Levity is really the key to this book. Rhoda Janzen has clearly been through some shit, mostly with the verbal abuse and some childhood mockery, yet she maintains a lighthearted tone throughout, with an occasional reflective note. Mennonite doesn’t fall into the common trap of taking serious problems too seriously. If the book were her whining and despairing about her troubles, I would feel much less inclined to empathize with her. But I was actually wincing at points when she made a joke of, say, getting into a car accident that nearly crippled her a week after Nick left her for a man. It’s more heartbreaking when you’re left to feel sad on your own, rather than being told to feel sad.
While the levity was appreciated, you could tell it was also trying to be genuinely funny, not quite getting there.
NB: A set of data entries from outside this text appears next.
{"formula": "3C-SiC(100) contacted by IrSn", "xc": "ML-r2SCAN with HSE06 band edges", "remark": "this method failed a lab check", "electron barrier [eV]": 0.7}
{"formula": "BeRa2As2S8", "sg": "P21", "xc": "ML-r2SCAN+rVV10 and PBEsol+U", "electronic permittivity": 5.3}
{"formula": "Ga3InAl12Sb16", "sg": "P-43m", "xc": "ML-r2SCAN", "mean lattice thermal conductivity with one isotope of each element at 300 K by the Boltzmann equation in r2SCAN [W/(m K)]": 29}
{"formula": "YTl2P2S7", "sg": "C2/c", "xc": "ML-r2SCAN+rVV10", "bulk modulus [GPa]": 26}
{"formula": "crystalline W3Rh on an a-ZrO2 substrate, interfacial oxygen 2 nm⁻²", "xc": "ML-r2SCAN", "remark": "a learned potential made the glass", "unrelaxed work of separation [J/m²]": 3.2}
{"formula": "RbCs3Se2", "sg": "Ibam", "xc": "ML-r2SCAN+rVV10", "energy of formation [eV per atom]": -1.3}
{"formula": "As2OSe2", "sg": "P1", "xc": "ML-r2SCAN+rVV10", "remark": "without LO-TO splitting", "top optical phonon [cm⁻¹]": 710}
{"formula": "W2Ga2Sr2BaInO12", "sg": "P-4m2", "xc": "ML-r2SCAN+rVV10", "predicted band gap [eV]": 0.0}
{"formula": "In0.0625Al0.25Ga0.6875N/In0.125Ga0.875N on GaN(0001)", "xc": "ML-HSE06 + SOC", "remark": "this method failed a lab check", "electron barrier from the first layer into the second [eV]": -0.5}
{"formula": "NpScK2Te4", "sg": "P2/m", "case": "(001) slab, from the bulk band edges", "xc": "ML-HSE06", "ionization potential [eV]": 1.9}
{"formula": "Pt6AgMg4Y2", "sg": "Pnma", "xc": "ML-r2SCAN", "predicted band gap [eV]": 0.0}
{"formula": "PtPd", "sg": "R-3m", "xc": "ML-r2SCAN", "plasma frequency [eV]": 7.5}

Output of a DFT surrogate (not calculations).

Task: estimate the ML-r2SCAN+rVV10 result for Al2CaCl8 (I41/acd, No. 142).
Answer: electron density of states mass 0.46 m_e

Task: estimate the ML-DFT (r2SCAN) result for Se3SiZn2 (Cmc21, No. 36).
Answer: electron density of states mass 0.65 m_e

Task: estimate the ML-DFT (r2SCAN) result for Ba3C7Li7N7O11 (R3m, No. 160).
Answer: electron density of states mass 5.3 m_e

Q: What does ML-DFT (r2SCAN) give for EuHf2O6Sr (Cmmm, No. 65)?
A: The electron density of states mass is 0.69 m_e.

Q: What does ML-DFT (r2SCAN) give for ScWO4Cl (P-1)?
A: The electron density of states mass is 2.7 m_e.

Task: estimate the ML-r2SCAN+U result for HO5PU (Cmce, No. 64).
Answer: electron density of states mass 12.0 m_e

Task: estimate the ML-r2SCAN+rVV10 result for BiLa3Se6 (P21/m, No. 11).
Answer: electron density of states mass 2.10 m_e

Q: What does ML-r2SCAN+rVV10 give for H6N2Se4Zn (P21, No. 4)?
A: The electron density of states mass is 1.59 m_e.

Q: What does ML-r2SCAN+rVV10 give for B3InS12Sc4 (C2/m, No. 12)?
A: The electron density of states mass is 1.65 m_e.

Q: What does ML-r2SCAN+rVV10 give for C9H12N4O4S (P-1)?
A: The electron density of states mass is 7.2 m_e.

Task: estimate the ML-DFT (r2SCAN) result for NiTeO4 (Pbcn).
Answer: electron density of states mass 0.37 m_e

Task: estimate the ML-r2SCAN+rVV10 result for LiMnO9P3 (P-6c2, No. 188).
Answer: electron density of states mass 0.57 m_e

Task: estimate the ML-r2SCAN+rVV10 result for Cs2MgSb2Sn (Pmc21, No. 26).
Answer: electron density of states mass 0.81 m_e

Task: estimate the ML-r2SCAN+rVV10 result for Br6Cs2Tc (Fm-3m, No. 225).
Answer: electron density of states mass 2.9 m_e

Task: estimate the ML-r2SCAN+rVV10 result for Cl2SeTa (C2/m, No. 12).
Answer: electron density of states mass 2.54 m_e

Task: estimate the ML-DFT (r2SCAN) result for Be2GeN2O (P21, No. 4).
Answer: electron density of states mass 0.42 m_e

Estimates from a network trained on simulations for materials that may not exist (not calculations):

interface of In₀.₄₃₇₅Ga₀.₅₆₂₅As with MgS (substrate: InP(001)) / ML-HSE06 + SOC (remark: this method failed a lab check) / barrier height for electrons going from the first layer to the second layer: 1.2 eV
amorphous SiO2/HfO2 with an oxide layer of 75% Na and 25% V / ML-r2SCAN meta-GGA (remark: a learned potential made the glass; this method failed a lab check; the HfO2 is largely crystalline) / V_th shift: -1.34 V
Si₀.₅₅La₀.₃Hf₀.₁₅O₁.₈₅ glass / ML-r2SCAN+rVV10 (remark: a learned potential made the glass) / Young modulus: 79 GPa
PrNi4Ga [Cmmm], (100) surface / ML-r2SCAN meta-GGA / workfunction: 3.9 eV
ordered Mg₀.₅Cd₀.₅Se [Pmc2₁, No. 26] / ML-r2SCAN and PBEsol+U / static dielectric constant κ: 8
ordered AgGaTe₀.₂₅Se₁.₇₅ [P1, No. 1] / ML-HSE06 hybrid DFT (remark: without LO-TO splitting) / ω_max(Γ): 258 1/cm
cubic Ge(110) grown on cubic BaSnO₃(110) / ML-r2SCAN+rVV10 (remark: this method failed a lab check) / work of separation: 1.7 J m-2
Re [P63/mmc], dilute Si solute / ML-r2SCAN meta-GGA / ΔH_sol (elemental solute reference): 0.0 eV
Br₆Cs₂Si [Fm-3m, No. 225] / ML-r2SCAN+rVV10 / hole eff. mass: 1.8 m₀
amorphous Si76Sr17Al7 oxide / ML-r2SCAN+rVV10 (remark: a learned potential made the glass) / mass per unit volume: 2.7 g/cm3
(105) Co₂HoTa₂ surface [I4/mmm, No. 139] / ML-r2SCAN meta-GGA / workfunction: 3.7 eV
Y [P6₃/mmc, No. 194], Mg at infinite dilution / ML-r2SCAN meta-GGA / ΔH_sol (elemental solute reference): 0.0 eV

There is a lot of dialogue here, and the conversations she has with her sister or her mother might have been funny when they were happening, but as is often the case with such humor, it doesn’t quite translate to a stranger’s perspective. A lot of it is cutesy humor from my perspective, even with the darker circumstances. When it’s not being cutesy, jokes involve some sarcasm, or some point-and-laugh, or just some girl-talk gossip, none of which are particularly witty as a rule.
Another problem is that, while the truck ton of details the memoir contains is appreciated, it manages not to be very memorable. Blame it on my piss-poor memory, but I can barely recall anything. There was the musclebound Mennonite she dated, and the high school stage dance she didn’t want to do, and Nick being a cunt, but the fact is that there is just too much here, I think, unless you read it multiple times, which is quite a caveat. The structure only adds to the problem – chapters usually start off with some anecdote about her post-car wreck recovery time with her family, then segue into an opinion of hers or a link to her past or something about Mennonite culture, and then follows that by another topic, and another, before coming back to the anecdote and creating a web of connections to it from the chapter’s contents. Sure, it’s impressive, but it also manages to make all the details bleed together, especially doing this chapter after chapter.
But I think that doesn’t matter that much. The best books are memorable, but why does this have to be the best? Why can’t it be good enough for a casual read for a few hours? I may not remember much of my time with Rhoda Janzen, but I know I enjoyed it. Disposable does not mean trash.